An Aussie startup disrupting the end-of-life sector has raised $1.1 million in funding, as it scales its online, automated will-writing service.
Founder Colin Wong launched Gathered Here in 2017 as a comparison site, designed to offer some transparency into the pricing of funeral services.
Four years later, Wong estimates the site is used during the organisation of about 18% of all Australian funerals.
The startup has also added additional services, helping provide celebrants, probate services and estate administration. Most recently, it has launched its automated service for creating a legally valid and binding will.
It’s this will-writing offering that really spurred a period of growth for Gathered Here.
The service is free, so it hasn’t contributed directly to revenue. But Wong says user numbers are increasing at a percentage rate in the double digits, month-on-month, mostly through organic growth and word-of-mouth.
Currently, about 600 wills are being written through the service each month — that’s about 3.5% of all wills, he says. Within the next 12 months, he hopes to grow that to 15%.
This funding round was led by BetterLabs, the venture capital arm of the RAC motorists’ organisation in Western Australia. Aussie investment firm Luxem also contributed, along with Tidal Ventures chair Murray Bleach.
The funding will fuel expansion, with the startup set to build out its marketing, business development, product, engineering and partnership management teams.

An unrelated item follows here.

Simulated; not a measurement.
{"formula": "Sr5Ca4", "space_group": "I4/mmm", "property": "orbital make-up of the electronic states", "method": {"name": "r²SCAN, with Löwdin's projections of the states", "program": "our DFT code", "known_error": "In our tests on 61 crystals, our DFT code and VASP agreed within 0.05 eV on a centre and 1 point on a share nine times in ten, but another choice of orbitals often changes a share by 10 to 60% of itself, and typically moves a centre by 0.1 eV, or by 0.3 for an early metal's d and 0.7 for a metal's p."}, "notes": ["Our DFT code projects the states on free atoms' orbitals, made orthogonal by Löwdin's method, and our own script averages over energy, so counts and shares are approximate."], "caution": "Some of these results are doubtful; see the notes after them.", "structure": {"cell": {"a": 12.451, "c": 5.841}, "sites": [["Sr", "2a", 0, 0, 0], ["Sr", "8i", 0.3278, 0, 0], ["Ca", "8h", 0.3331, 0.3331, 0]], "relaxed_in": "r²SCAN", "starting_structure": "a calculated one from the Alexandria database"}, "values": {"shares_at_the_fermi_level_percent": null}, "ground_state": {"method": "r²SCAN", "program": "our DFT code", "energy_above_hull_meV_per_atom": 29, "magnetic_order": "ferromagnetic", "kind_of_order_is_decided_in_this_method": false}, "notes_on_the_results": {"notes": ["This analysis names no shell of its elements.", "A run for this analysis departs from the ground state's: a moment differs by 0.84 μB. So one of the two isn't converged, or they are in different states. For that reason its figures, which follow, don't count as the crystal's values. States at the Fermi level, per eV and per atom of each element: Sr 4d 1.083 and Ca 3d 0.653. So the states there are 49% Sr 4d, 24% Ca 3d and 27% in other orbitals. The d shells of Sr and Ca are wide enough to take in part of their neighbours' states, so their shares can be too high. All the states, of both spins, per eV and atom: 1.219 at the Fermi level. Below it they average 1.150 over 0.3 eV and 0.832 over 1.5 eV, and above it 1.068 and 1.715. Within 1.5 eV of the Fermi level, and averaged over about 0.1 eV, that density is highest (2.31) at +0.70 eV. It is lowest (0.59) at the lower end of that range.", "The remaining notes are on the crystal's structure and ground state.", "The magnetic order is undecided, since the lowest states are too close to rank with confidence. DFT often gives a metal weak moments that the real one lacks, so this one's may not be real."]}, "run_times": {"this_property": ["Our DFT code, r²SCAN single point with density of states, 4 runs (9 atoms, 13×13×13 k-mesh for the density of states, spin-polarised): from 2.0 min (7×7×7 k-mesh) to 4.0 min (10×10×10 k-mesh) on 16 vCPUs (AMD EPYC), summing to 12 min."]}}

Wong is also planning to expand its work with charities. While bequests in wills are an important part of charities’ fundraising efforts, previously, the process has been inefficient and difficult to track, requiring one-on-one meetings.
Gathered Here makes it easier for individuals to include charities in their wills, while also allowing the charities to track those commitments.
To date, it’s seen some $5.5 million raised for charities, Wong says — a figure he hopes to increase to $550 million by 2023.
Meaning in death
While digital will services are not completely unheard of, this is not exactly a space abuzz with innovation.
While most other service-provider industries have faced disruption in the face of technology, so far the end-of-life services sector has remained relatively untouched.
Wong suggests this is partly because the market wasn’t quite ready. His customers are on average 10 to 15 years older than those of other services, he notes.
And there was a time when people looking for end-of-life services would not have been tech-savvy, or had a presence online. That’s changing.
There is demand for wills among people in their 40s and 50s, or even younger. And people in those demographics want their services to be automated, tech-enabled and easy to use.
“They just expect things like this to exist.”
At the same time, Wong acknowledges that death is something of a taboo area. It’s not something most people like to think about too hard. Nor is it a trending sector that entrepreneurs are falling over themselves to take on.
But for him, “it’s a really fascinating one”, he says.
“You’re solving really human problems, and they present really interesting design challenges.”
He wants to make the whole concept of death more approachable and accessible. It’s part of human nature to avoid talking about it, he adds.
But making some of these services a little easier to navigate is “really meaningful work”. Now he’s here, Wong can’t imagine doing anything else.
“I can’t think of anything more impactful,” he says.